### PROBLEMS TO WORK ON:
a) From the text on cycling the Baja, list every amount expressed as a number with a unit of time, distance or volume, and state what each one measures.
b) Consult the text on cycling the Baja and answer the following.
(i) At which city did the writer cross into Mexico?
(ii) What does most of Hwy 1 lack?
(iii) What should be assumed about the campgrounds along Hwy 5 in the summer?

Lots of people die on the highways and roads of the Baja

Cyclist Review

In order to escape the heat of the US southwest as quickly as possible I crossed into Mexico at Mexicali instead of Tijuana.  I was also told it was a quick border crossing.  Which it was.  I was basically crossed in 10 minutes without any questions or search.  Little did I realize that Mexicali is the hottest place in all of Mexico.

Ultimately this had me bike Hwy 5 until I reached Hwy 1 further down the Baja.  The one thing I will say about Hwy 5 is that for “most” of the highway it has a nice shoulder.  “Most” of Hwy 1 does not have a shoulder.  Which makes it super dangerous.  More on that later.

Mexico can be an interesting place

Food & Water Consideration

To be safe assume about 65 km’s between restaurants and stores.  If you run into one sooner than consider it a bonus.  Hwy 5 has a lot of campgrounds along it.  But assume that they are closed in the summer.  I also made sure that I had between 4-5 litres of water with me at all times and I never ran out because that is what I needed.

### DATA PROVIDED:
0.8333, 0.5, 0.1713], ["Si", 0.0, 0.8333, 0.1713], ["Si", 0.0, 0.3333, 0.1713], ["C", 1.0, 0.5, 0.1854], ["C", 0.1667, 0.8333, 0.1854], ["C", 0.0, 0.0, 0.1854], ["C", 0.1667, 0.3333, 0.1854], ["C", 0.3333, 0.6667, 0.1854], ["C", 0.3333, 0.1667, 0.1854], ["C", 0.5, 0.5, 0.1854], ["C", 0.6667, 0.8333, 0.1854], ["C", 0.5, 1.0, 0.1854], ["C", 0.6667, 0.3333, 0.1854], ["C", 0.8333, 0.6667, 0.1854], ["C", 0.8333, 0.1667, 0.1854], ["Si", 1.0, 0.5, 0.2284], ["Si", 0.1667, 0.8333, 0.2284], ["Si", 0.0, 0.0, 0.2284], ["Si", 0.1667, 0.3333, 0.2284], ["Si", 0.3333, 0.6667, 0.2284], ["Si", 0.3333, 0.1667, 0.2284], ["Si", 0.5, 0.5, 0.2284], ["Si", 0.6667, 0.8333, 0.2284], ["Si", 0.5, 1.0, 0.2284], ["Si", 0.6667, 0.3333, 0.2284], ["Si", 0.8333, 0.6667, 0.2284], ["Si", 0.8333, 0.1667, 0.2284], ["C", 0.1667, 0.6667, 0.2427], ["C", 0.3333, 0.0, 0.2427], ["C", 0.1667, 0.1667, 0.2427], ["C", 0.3333, 0.5, 0.2427], ["C", 0.5, 0.8333, 0.2427], ["C", 0.5, 0.3333, 0.2427], ["C", 0.6667, 0.6667, 0.2427], ["C", 0.8333, 0.0, 0.2427], ["C", 0.6667, 0.1667, 0.2427], ["C", 0.8333, 0.5, 0.2427], ["C", 0.0, 0.8333, 0.2427], ["C", 0.0, 0.3333, 0.2427], ["H", 0.1667, 0.6667, 0.2669], ["H", 0.3333, 0.0, 0.2669], ["H", 0.1667, 0.1667, 0.2669], ["H", 0.3333, 0.5, 0.2669], ["H", 0.5, 0.8333, 0.2669], ["H", 0.5, 0.3333, 0.2669], ["H", 0.6667, 0.6667, 0.2669], ["H", 0.8333, 0.0, 0.2669], ["H", 0.6667, 0.1667, 0.2669], ["H", 0.8333, 0.5, 0.2669], ["H", 0.0, 0.8333, 0.2669], ["H", 0.0, 0.3333, 0.2669], ["Lu", 0.4195, 0.9006, 0.821], ["Sc", 0.5974, 0.1665, 0.6911], ["O", 0.3416, 0.6701, 0.9633], ["O", 0.1566, 0.8333, 0.6598], ["O", 0.333, 0.0076, 0.9091], ["Lu", 0.4489, 0.9485, 0.7444], ["O", 0.9616, 0.533, 0.8447], ["O", 0.1649, 0.8406, 0.9622], ["O", 0.044, 0.8366, 0.9046], ["Lu", 0.9895, 0.6499, 0.6897], ["O", 0.6652, 0.3456, 0.9623], ["O", 0.0652, 0.8948, 0.8361], ["O", 0.0857, 0.8234, 0.7216], ["Sc", 0.1432, 0.5586, 0.8711], ["Sc", 0.8912, 0.328, 0.7467], ["O", 0.8342, 0.6671, 0.6584], ["O", 0.9524, 0.1068, 0.8444], ["O", 0.748, 0.7119, 0.8617], ["O", 0.2408, 0.7717, 0.8523], ["O", 0.5261, 0.4515, 0.7865], ["O", 0.1502, 0.6281, 0.9131], ["O", 0.3536, 0.7488, 0.7219], ["O", 0.6574, 0.3227, 0.6596], ["Lu", 0.6331, 0.4429, 0.7453], ["O", 0.1532, 0.4348, 0.8338], ["O", 0.1728, 0.3582, 0.9603], ["O", 0.9977, 0.5152, 0.9643], ["O", 0.9943, 0.4987, 0.6568], ["Sc", 0.7449, 0.0405, 0.8051], ["Lu", 0.5864, 0.7771, 0.8743], ["Sc", 0.1886, 0.6126, 0.7498], ["Sc", 0.7929, 0.1265, 0.8705], ["O", 0.5077, 0.0033, 0.9618], ["Lu", 0.5192, 0.1837, 0.9298], ["O", 0.7877, 0.8818, 0.8002], ["Sc", 0.4335, 0.2618, 0.8169], ["O", 0.41, 0.0784, 0.7141], ["O", 0.6579, 0.8328, 0.6604], ["Lu", 0.9054, 0.8034, 0.7462], ["O", 0.5396, 0.6041, 0.9081], ["Lu", 0.7507, 0.3938, 0.8689], ["O", 0.869, 0.6781, 0.787], ["Lu", 0.3218, 0.4546, 0.8035], ["O", 0.2182, 0.2038, 0.7146], ["O", 0.2366, 0.2262, 0.7912], ["Lu", 0.0538, 0.7008, 0.8106], ["O", 0.1724, 0.3488, 0.6581], ["Lu", 0.687, 0.9783, 0.9362], ["O", 0.6198, 0.9524, 0.8442], ["Lu", 0.6903, 0.6488, 0.8156], ["Sc", 0.138, 0.2713, 0.8694], ["O", 0.3848, 0.0684, 0.8355], ["O", 0.0312, 0.4936, 0.7167], ["O", 0.6079, 0.4227, 0.8405], ["O", 0.5188, 0.492, 0.7149], ["Lu", 0.9149, 0.3515, 0.9305], ["Sc", 0.9613, 0.37, 0.8154], ["Sc", 0.342, 0.5156, 0.9355], ["Sc", 0.1591, 0.0254, 0.9328], ["O", 0.33, 0.6621, 0.6576], ["O", 0.0257, 0.0173, 0.7592], ["Lu", 0.354, 0.3628, 0.6842], ["Sc", 0.0138, 0.3518, 0.6817], ["O", 0.8417, 0.6693, 0.963], ["O", 0.3347, 0.1807, 0.6585], ["O", 0.8372, 0.1769, 0.6599], ["O", 0.5529, 0.3571, 0.9002], ["O", 0.3368, 0.1618, 0.9608], ["O", 0.7877, 0.9614, 0.896], ["Sc", 0.4776, 0.4613, 0.872], ["O", 0.9814, 0.3227, 0.8859], ["O", 0.4859, 0.4901, 0.9638], ["O", 0.917, 0.2122, 0.7826], ["O", 0.2232, 0.4537, 0.7608], ["O", 0.321, 0.3088, 0.8454], ["O", 0.6668, 0.8182, 0.9642], ["Sc", 0.2335, 0.9549, 0.8685], ["O", 0.5025, 0.8543, 0.9077], ["Sc", 0.8191, 0.0107, 0.6922], ["O", 0.8333, 0.1738, 0.9624], ["Lu", 0.2003, 0.0118, 0.6933], ["O", 0.8028, 0.6009, 0.7187], ["O", 0.4818, 0.6175, 0.8364], ["Sc", 0.9993, 0.6734, 0.934], ["O", 0.2638, 0.7841, 0.7827], ["O", 0.6988, 0.2899, 0.7327], ["O", 0.7704, 0.2406, 0.8361], ["O", 0.2756, 0.4588, 0.8911], ["Lu", 0.3283, 0.8222, 0.9322], ["Lu", 0.0304, 0.0334, 0.8063], ["O", 0.9482, 0.2085, 0.7177], ["Sc", 0.1247, 0.225, 0.7498], ["O", 0.4947, 0.9969, 0.658], ["Lu", 0.662, 0.5334, 0.9338], ["O", 0.6241, 0.0003, 0.7095], ["O", 0.8433, 0.5042, 0.9114], ["O", 0.7065, 0.1923, 0.9052], ["O", 0.9933, 0.0073, 0.6623], ["O", 0.5684, 0.0106, 0.7847], ["O", 0.0086, 0.006, 0.9615], ["Lu", 0.932, 0.9053, 0.875], ["O", 0.5192, 0.5234, 0.656], ["Sc", 0.6801, 0.6512, 0.6887], ["Sc", 0.4698, 0.8215, 0.6827], ["O", 0.9942, 0.5018, 0.7795], ["O", 0.7711, 0.8339, 0.7145], ["O", 0.1418, 0.1046, 0.8911]]}, "structure_after_r2scan": {"lattice_angstrom": [[9.228, 5.328, 0.0], [-9.228, 5.328, 0.0], [0.0, 0.0, 44.104]], "sites_fractional": [["Si", 0.9986, 0.4995, 0.6197], ["Si", 0.165, 0.8327, 0.6222], ["Si", 0.9983, 0.0002, 0.6246], ["Si", 0.1693, 0.335, 0.6206], ["Si", 0.3303, 0.6638, 0.6208], ["Si", 0.3342, 0.168, 0.6211], ["Si", 0.5044, 0.5049, 0.6196], ["Si", 0.665, 0.8327, 0.6219], ["Si", 0.4984, 0.9992, 0.6208], ["Si", 0.6651, 0.3323, 0.6229], ["Si", 0.8348, 0.667, 0.6211], ["Si", 0.8315, 0.1668, 0.622], ["C", 0.1655, 0.6671, 0.6069], ["C", 0.3321, 0.9998, 0.6076], ["C", 0.1651, 0.1655, 0.6081], ["C", 0.3343, 0.5001, 0.6064], ["C", 0.499, 0.8323, 0.6072], ["C", 0.5008, 0.3346, 0.6072], ["C", 0.6702, 0.6706, 0.6067], ["C", 0.8326, 0.0002, 0.6087], ["C", 0.6661, 0.1667, 0.6076], ["C", 0.8312, 0.4987, 0.6072], ["C", 0.0003, 0.8357, 0.608], ["C", 0.9999, 0.3321, 0.6073], ["Si", 0.1665, 0.6671, 0.5643], ["Si", 0.3327, 0.9997, 0.5645], ["Si", 0.1659, 0.1658, 0.5648], ["Si", 0.3333, 0.4998, 0.564], ["Si", 0.5, 0.8331, 0.5644], ["Si", 0.5003, 0.3333, 0.5644], ["Si", 0.6677, 0.6678, 0.5641], ["Si", 0.8333, 0.9998, 0.565], ["Si", 0.6667, 0.1667, 0.5646], ["Si", 0.8324, 0.4995, 0.5644], ["Si", 0.0001, 0.8342, 0.5649], ["Si", 0.9998, 0.3326, 0.5642], ["C", 0.1667, 0.5, 0.5501], ["C", 0.3333, 0.8333, 0.5501], ["C", 0.1667, 1.0, 0.5501], ["C", 0.3333, 0.3333, 0.5501], ["C", 0.5, 0.6667, 0.5501], ["C", 0.5, 0.1667, 0.5501], ["C", 0.6667, 0.5, 0.5501], ["C", 0.8333, 0.8333, 0.5501], ["C", 0.6667, 1.0, 0.5501], ["C", 0.8333, 0.3333, 0.5501], ["C", 0.0, 0.6667, 0.5501], ["C", 0.0, 0.1667, 0.5501], ["Si", 0.1667, 0.5, 0.5072], ["Si", 0.3333, 0.8333, 0.5072], ["Si", 0.1667, 1.0, 0.5072], ["Si", 0.3333, 0.3333, 0.5072], ["Si", 0.5, 0.6667, 0.5072], ["Si", 0.5, 0.1667, 0.5072], ["Si", 0.6667, 0.5, 0.5072], ["Si", 0.8333, 0.8333, 0.5072], ["Si", 0.6667, 1.0, 0.5072], ["Si", 0.8333, 0.3333, 0.5072], ["Si", 0.0, 0.6667, 0.5072], ["Si", 0.0, 0.1667, 0.5072], ["C", 0.1667, 0.6667, 0.4929], ["C", 0.3333, 0.0, 0.4929], ["C", 0.1667, 0.1667, 0.4929], ["C", 0.3333, 0.5, 0.4929], ["C", 0.5, 0.8333, 0.4929], ["C", 0.5, 0.3333, 0.4929], ["C", 0.6667, 0.6667, 0.4929], ["C", 0.8333, 0.0, 0.4929], ["C", 0.6667, 0.1667, 0.4929], ["C", 0.8333, 0.5, 0.4929], ["C", 0.0, 0.8333, 0.4929], ["C", 0.0, 0.3333, 0.4929], ["Si", 0.1667, 0.6667, 0.4501], ["Si", 0.3333, 0.0, 0.4501], ["Si", 0.1667, 0.1667, 0.4501], ["Si", 0.3333, 0.5, 0.4501], ["Si", 0.5, 0.8333, 0.4501], ["Si", 0.5, 0.3333, 0.4501], ["Si", 0.6667, 0.6667, 0.4501], ["Si", 0.8333, 0.0, 0.4501], ["Si", 0.6667, 0.1667, 0.4501], ["Si", 0.8333, 0.5, 0.4501], ["Si", 0.0, 0.8333, 0.4501], ["Si", 0.0, 0.3333, 0.4501], ["C", 1.0, 0.5, 0.4359], ["C", 0.1667, 0.8333, 0.4359], ["C", 0.0, 0.0, 0.4359], ["C", 0.1667, 0.3333, 0.4359], ["C", 0.3333, 0.6667, 0.4359], ["C", 0.3333, 0.1667, 0.4359], ["C", 0.5, 0.5, 0.4359], ["C", 0.6667, 0.8333, 0.4359], ["C", 0.5, 1.0, 0.4359], ["C", 0.6667, 0.3333, 0.4359], ["C", 0.8333, 0.6667, 0.4359], ["C", 0.8333, 0.1667, 0.4359], ["Si", 1.0, 0.5, 0.393], ["Si", 0.1667, 0.8333, 0.393], ["Si", 0.0, 0.0, 0.393], ["Si", 0.1667, 0.3333, 0.393], ["Si", 0.3333, 0.6667, 0.393], ["Si", 0.3333, 0.1667, 0.393], ["Si", 0.5, 0.5, 0.393], ["Si", 0.6667, 0.8333, 0.393], ["Si", 0.5, 1.0, 0.393], ["Si", 0.6667, 0.3333, 0.393], ["Si", 0.8333, 0.6667, 0.393], ["Si", 0.8333, 0.1667, 0.393], ["C", 0.1667, 0.6667, 0.3787], ["C", 0.3333, 0.0, 0.3787], ["C", 0.1667, 0.1667, 0.3787], ["C", 0.3333, 0.5, 0.3787], ["C", 0.5, 0.8333, 0.3787], ["C", 0.5, 0.3333, 0.3787], ["C", 0.6667, 0.6667, 0.3787], ["C", 0.8333, 0.0, 0.3787], ["C", 0.6667, 0.1667, 0.3787], ["C", 0.8333, 0.5, 0.3787], ["C", 0.0, 0.8333, 0.3787], ["C", 0.0, 0.3333, 0.3787], ["H", 0.1667, 0.6667, 0.3544], ["H", 0.3333, 0.0, 0.3544], ["H", 0.1667, 0.1667, 0.3544], ["H", 0.3333, 0.5, 0.3544], ["H", 0.5, 0.8333, 0.3544], ["H", 0.5, 0.3333, 0.3544], ["H", 0.6667, 0.6667, 0.3544], ["H", 0.8333, 0.0, 0.3544], ["H", 0.6667, 0.1667, 0.3544], ["H", 0.8333, 0.5, 0.3544], ["H", 0.0, 0.8333, 0.3544], ["H", 0.0, 0.3333, 0.3544], ["Si", 0.9991, 0.5011, 0.0012], ["Si", 0.1657, 0.8336, 0.0001], ["Si", 0.0002, 0.0006, 0.9983], ["Si", 0.1659, 0.3359, 0.9976], ["Si", 0.3349, 0.6661, 0.001], ["Si", 0.3333, 0.166, 0.9984], ["Si", 0.496, 0.4964, 0.0012], ["Si", 0.6668, 0.8279, 0.0007], ["Si", 0.5016, 0.9988, 1.0], ["Si", 0.666, 0.3347, 0.0001], ["Si", 0.8345, 0.6668, 0.0004], ["Si", 0.8339, 0.1666, 0.0001], ["C", 0.1677, 0.668, 0.0142], ["C", 0.3341, 0.9997, 0.0133], ["C", 0.1674, 0.1687, 0.0124], ["C", 0.3314, 0.4988, 0.0145], ["C", 0.5012, 0.8333, 0.0144], ["C", 0.4981, 0.3308, 0.0141], ["C", 0.666, 0.6623, 0.0146], ["C", 0.8338, 0.9994, 0.0137], ["C", 0.6667, 0.1671, 0.0137], ["C", 0.8324, 0.4998, 0.0148], ["C", 0.0002, 0.8344, 0.0139], ["C", 0.0001, 0.3335, 0.0137], ["Si", 0.1669, 0.6671, 0.0571], ["Si", 0.3334, 0.9999, 0.0567], ["Si", 0.1669, 0.1674, 0.0561], ["Si", 0.3324, 0.4992, 0.0571], ["Si", 0.5002, 0.8335, 0.0571], ["Si", 0.4992, 0.3324, 0.057], ["Si", 0.6666, 0.6656, 0.0572], ["Si", 0.8338, 0.0, 0.0567], ["Si", 0.6666, 0.1666, 0.0569], ["Si", 0.8327, 0.4998, 0.0573], ["Si", 0.9999, 0.8336, 0.0568], ["Si", 0.0003, 0.333, 0.0568], ["C", 0.1667, 0.5, 0.0712], ["C", 0.3333, 0.8333, 0.0712], ["C", 0.1667, 1.0, 0.0712], ["C", 0.3333, 0.3333, 0.0712], ["C", 0.5, 0.6667, 0.0712], ["C", 0.5, 0.1667, 0.0712], ["C", 0.6667, 0.5, 0.0712], ["C", 0.8333, 0.8333, 0.0712], ["C", 0.6667, 1.0, 0.0712], ["C", 0.8333, 0.3333, 0.0712], ["C", 0.0, 0.6667, 0.0712], ["C", 0.0, 0.1667, 0.0712], ["Si", 0.1667, 0.5, 0.1142], ["Si", 0.3333, 0.8333, 0.1142], ["Si", 0.1667, 1.0, 0.1142], ["Si", 0.3333, 0.3333, 0.1142], ["Si", 0.5, 0.6667, 0.1142], ["Si", 0.5, 0.1667, 0.1142], ["Si", 0.6667, 0.5, 0.1142], ["Si", 0.8333, 0.8333, 0.1142], ["Si", 0.6667, 1.0, 0.1142], ["Si", 0.8333, 0.3333, 0.1142], ["Si", 0.0, 0.6667, 0.1142], ["Si", 0.0, 0.1667, 0.1142], ["C", 0.1667, 0.6667, 0.1285], ["C", 0.3333, 0.0, 0.1285], ["C", 0.1667, 0.1667, 0.1285], ["C", 0.3333, 0.5, 0.1285], ["C", 0.5, 0.8333, 0.1285], ["C", 0.5, 0.3333, 0.1285], ["C", 0.6667, 0.6667, 0.1285], ["C", 0.8333, 0.0, 0.1285], ["C", 0.6667, 0.1667, 0.1285], ["C", 0.8333, 0.5, 0.1285], ["C", 0.0, 0.8333, 0.1285], ["C", 0.0, 0.3333, 0.1285], ["Si", 0.1667, 0.6667, 0.1713], ["Si", 0.3333, 0.0, 0.1713], ["Si", 0.1667, 0.1667, 0.1713], ["Si", 0.3333, 0.5, 0.1713], ["Si", 0.5, 0.8333, 0.1713], ["Si", 0.5, 0.3333, 0.1713], ["Si", 0.6667, 0.6667, 0.1713], ["Si", 0.8333, 0.0, 0.1713], ["Si", 0.6667, 0.1667, 0.1713], ["Si", 0.8333, 0.5, 0.1713], ["Si", 0.0, 0.8333, 0.1713], ["Si", 0.0, 0.3333, 0.1713], ["C", 1.0, 0.5, 0.1854], ["C", 0.1667, 0.8333, 0.1854], ["C", 0.0, 0.0, 0.1854], ["C", 0.1667, 0.3333, 0.1854], ["C", 0.3333, 0.6667, 0.1854], ["C", 0.3333, 0.1667, 0.1854], ["C", 0.5, 0.5, 0.1854], ["C", 0.6667, 0.8333, 0.1854], ["C", 0.5, 1.0, 0.1854], ["C", 0.6667, 0.3333, 0.1854], ["C", 0.8333, 0.6667, 0.1854], ["C", 0.8333, 0.1667, 0.1854], ["Si", 1.0, 0.5, 0.2284], ["Si", 0.1667, 0.8333, 0.2284], ["Si", 0.0, 0.0, 0.2284], ["Si", 0.1667, 0.3333, 0.2284], ["Si", 0.3333, 0.6667, 0.2284], ["Si", 0.3333, 0.1667, 0.2284], ["Si", 0.5, 0.5, 0.2284], ["Si", 0.6667, 0.8333, 0.2284], ["Si", 0.5, 1.0, 0.2284], ["Si", 0.6667, 0.3333, 0.2284], ["Si", 0.8333, 0.6667, 0.2284], ["Si", 0.8333, 0.1667, 0.2284], ["C", 0.1667, 0.6667, 0.2427], ["C", 0.3333, 0.0, 0.2427], ["C", 0.1667, 0.1667, 0.2427], ["C", 0.3333, 0.5, 0.2427], ["C", 0.5, 0.8333, 0.2427], ["C", 0.5, 0.3333, 0.2427], ["C", 0.6667, 0.6667, 0.2427], ["C", 0.8333, 0.0, 0.2427], ["C", 0.6667, 0.1667, 0.2427], ["C", 0.8333, 0.5, 0.2427], ["C", 0.0, 0.8333, 0.2427], ["C", 0.0, 0.3333, 0.2427], ["H", 0.1667, 0.6667, 0.2669], ["H", 0.3333, 0.0, 0.2669], ["H", 0.1667, 0.1667, 0.2669], ["H", 0.3333, 0.5, 0.2669], ["H", 0.5, 0.8333, 0.2669], ["H", 0.5, 0.3333, 0.2669], ["H", 0.6667, 0.6667, 0.2669], ["H", 0.8333, 0.0, 0.2669], ["H", 0.6667, 0.1667, 0.2669], ["H", 0.8333, 0.5, 0.2669], ["H", 0.0, 0.8333, 0.2669], ["H", 0.0, 0.3333, 0.2669], ["Lu", 0.4157, 0.8838, 0.8208], ["Sc", 0.6023, 0.163, 0.6906], ["O", 0.3408, 0.6654, 0.9637], ["O", 0.1578, 0.8292, 0.6596], ["O", 0.3325, 0.9987, 0.9087], ["Lu", 0.4534, 0.9435, 0.7434], ["O", 0.961, 0.5199, 0.8445], ["O", 0.1633, 0.8345, 0.962], ["O", 0.0435, 0.8255, 0.9043], ["Lu", 0.9932, 0.6449, 0.6889], ["O", 0.6602, 0.3392, 0.9626], ["O", 0.061, 0.8797, 0.8353], ["O", 0.0903, 0.8168, 0.7218], ["Sc", 0.1432, 0.5467, 0.8713], ["Sc",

### ANSWERS FOR THIS EXERCISE:
a)
- 10 minutes: the approximate time the border crossing took
- 65 km's: the approximate distance to assume between restaurants and stores
- 4-5 litres: the amount of water the writer had at all times

b)
(i) Mexicali
(ii) A shoulder
(iii) That they are closed